Thursday, February 03, 2005

How to tell Bretton Woods from the Dollar Standard, part 1

This conference at the San Francisco Fed looks quite interesting. I wish I could go. As an aside, it strikes me that the group of people who say interesting things about the international monetary system is really quite small. The same names pop up over and over again. Why is it so difficult to be creative about this topic?

The conference begins with some very influential papers by Michael Dooley and others, who suggest that the current international monetary system is quite stable, because the Asian countries depend on cheap exchange rates for growth, so they will finance US current accounts infinitely (in market time, that is). This is like a revived Bretton Woods system, they say. This is, in my opinion, the best exposition of the view.
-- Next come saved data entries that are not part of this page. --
DFT results

r2SCAN+rVV10 predicts that the band of the symmetric Si-Cl stretch of Cl bonded to Si (mixed with the motion of the slab's own bonds; Si-Si stretch of Si bonded to two Cl and two Si; one mode per cell) at the reacting site after the step SiCl2(g) → SiCl2* (at the two atoms of one dimer (bare Si and bare Si)) on clean, 2×1-reconstructed (001) face of silicon (2.4 nm² supercell) (remark: the product may have lower forms; less sure, as it couples to atoms that were held) has a portion of the band attributable to the stated motion of 37 %.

Q: What does DFT (PBEsol) give for ordered PbSnTe₁.₅Se₀.₅ (Cm) (remark: doubtful: the gap is so narrow that the bands may be crossed or inverted)?
A: The calculated VBM–CBM gap is 0.1 eV.

Task: estimate the r2SCAN meta-GGA result for ordered GeS₀.₈Te₀.₂ (C2/m).
Answer: calculated VBM–CBM gap 0.2 eV

Task: estimate the r2SCAN+D3(BJ)-ATM result for ordered Ti₂BiSb₂.₅As₀.₅ (Amm2) ((010)-plane biaxial strain: -1.2%).
Answer: calculated VBM–CBM gap 0.0 eV

Task: estimate the HSE12s result for HfIrRhIn (I-4m2).
Answer: calculated VBM–CBM gap 0.0 eV

Q: What does B1WC give for NbPtGa (F-43m)?
A: The calculated VBM–CBM gap is 1.2 eV.

Task: estimate the HSEsol result for Rb₂VI₃F (Immm).
Answer: calculated VBM–CBM gap 2.6 eV

Q: What does vdW-DF-cx give for SrMgHgN₂ (I4mm)?
A: The calculated VBM–CBM gap is 0.0 eV.

Task: estimate the DFT (PBEsol) result for CaB₂TiO₆ (R-3c) (using the CaB₂HfO₆ cell parameters).
Answer: calculated VBM–CBM gap 3.0 eV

Barry Eichengreen has an interesting response. He says that Dooley and others are wrong in that they mistake the interests of individual countries with those of groups of countries. In the current system, cooperation is difficult because there is always an incentive to cheat. He also says that Dooley and others are confusing the Bretton Woods system with the dollar standard. The distinction between the two is something that I plan to explore more carefully in future posts.
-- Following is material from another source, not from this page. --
Calculated properties

gaseous Ag(allyl)⁻, doublet, anion of: (allyl)silver by ωB97X-D3(BJ) -> shortest distance from the central silver atom to a ligand carbon atom 2.225 Å, longest Ag(center)–C(ligand) distance 3.942 Å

Maurice Obstfeld presents The Unsustainable Current Account Position Revisited, on which I've commented in an earlier post.
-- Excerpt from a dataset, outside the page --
DFT results

According to HSE06, Mn2IrGe (P4/mmm) has a lowest optical phonon at the zone centre (negative if imaginary) of 125.1 cm⁻¹. According to PBEsol, AgZn2InSe4 (I-42m) (-4.5% biaxial strain in the (001) plane, other dimensions held) has a lowest optical phonon at the zone centre (negative if imaginary) of 22.26 cm⁻¹. At the PET-OMAD-S (machine-learned potential) level, CaAg2La (Fm-3m) shows a bulk modulus of 48 GPa. According to HSE06, InGa5AlP7 (R3m) has a mean electron effective mass of 0.37 electron masses. According to PET-MAD-S 1.6+D3(BJ) (machine-learned potential), RbMg4Sb3 (P4/mmm) (external pressure of 4 GPa) has a volume of 27 Å³ per atom. According to HISS, NiAs-type scandium monotelluride (+1% [1-100] uniaxial strain) has a density of states within about 0.2 eV of the Fermi level of 0.443 states/eV per atom, an energy relative to the unstrained cell of 0.519 meV/atom and a uniaxial stress, positive in tension of 0.696 GPa. At the LDA level, Y2InSbO7 (Ama2) shows a hole mass (harmonic mean over directions) of 2.183 m_e. According to PET-OMat-S (machine-learned potential), InGa4As5 (Imm2) has a shear modulus (Hill average) of 33.33 GPa, a Young's modulus (Hill average) of 83.66 GPa, a Poisson's ratio (Hill average) of 0.255, a Vickers hardness (empirical estimate) of 5.032 GPa, a longitudinal speed of sound in a polycrystal of 4.451 km/s and a transverse speed of sound in a polycrystal of 2.551 km/s. At the PBEsol+DMFT level, HfZrNi4 (F-43m) shows a largest lasting moment of a d shell in the paramagnet of 0.050 μB, a largest instantaneous moment of a d shell of 1.050 μB and a mass enhancement of the quasiparticles of 1.195. At the PBEsol level, TaCu6Al (P4/mmm) shows a formation energy of 0.0 eV per atom. According to HSE06, KHSe (R3m) has a calculated band gap of 3.7 eV. According to B3PW91, AsF3 (Ama2) has a calculated smallest direct gap of 7.477 eV. According to PBEsol, Cr5Cu (P2/m) has a density of states within about 0.4 eV of the Fermi level of 0.972 states/eV per atom. At the r²SCAN level, MgGa2Se4 (P-42m) shows a formation energy of -0.9 eV per atom. At the SCAN level, InGaAlBSb4 (I-4) shows a volume of 27 Å³ per atom. According to r2SCAN+D3(BJ), PdS2Cl6 (P-1) (external pressure of 2 GPa) (remark: doubtful: it relaxed to a cell whose proportions differ from the given one's by over 8%) has a volume of 23 Å³ per atom. At the PBEsol level, Ga3AlAs2Bi2 (Cmm2) (remark: without LO-TO splitting) shows a highest zone-center phonon frequency of 318 cm⁻¹. At the HSE12 level, W6B3C (Amm2) shows a calculated band gap of 0.0 eV. According to PBEsol, Mg2AgInSe4 (I-42m) has a calculated band gap of 1.1 eV. According to PBEsol, manganese fluorotitanate (Fm-3m) (-2% [111] uniaxial strain) (remark: without LO-TO splitting) has a highest zone-center phonon frequency of 618 cm⁻¹. At the WC level, Lu2TeSeH2 (P-6m2) (m/n superlattice, m = 1, n = 1) shows a hole mass (harmonic mean over directions) of 0.168 m_e. According to r2SCAN+SOC, PtGeS (P2_13) has a formation energy of -0.7 eV per atom. According to r²SCAN, Cs2O8IBr (I-4m2) (under biaxial strain of +1.5% in the (001) plane) has a volume of 22 Å³ per atom. At the LDA level, Hf2NiSn3 (R-3m) shows a volume of 19 Å³ per atom.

Nouriel Roubini tells us that the end of the world is near, surprise, surprise. Well, if the international monetary system is really as unstable as Roubini suggests, I'm sure glad most countries have flexible exchange rates.

By far, I think the most interesting paper is Ronald Mckinnon's, and I plan to devote an entire post to its discussion. I also want to discuss Mckinnon's concept of conflicted virtue, kind of like Ricardo Haussmann's idea of original sin, except backward.

Tomorrow, that is.

p.s. I shouldn't neglect this paper just because I haven't read it.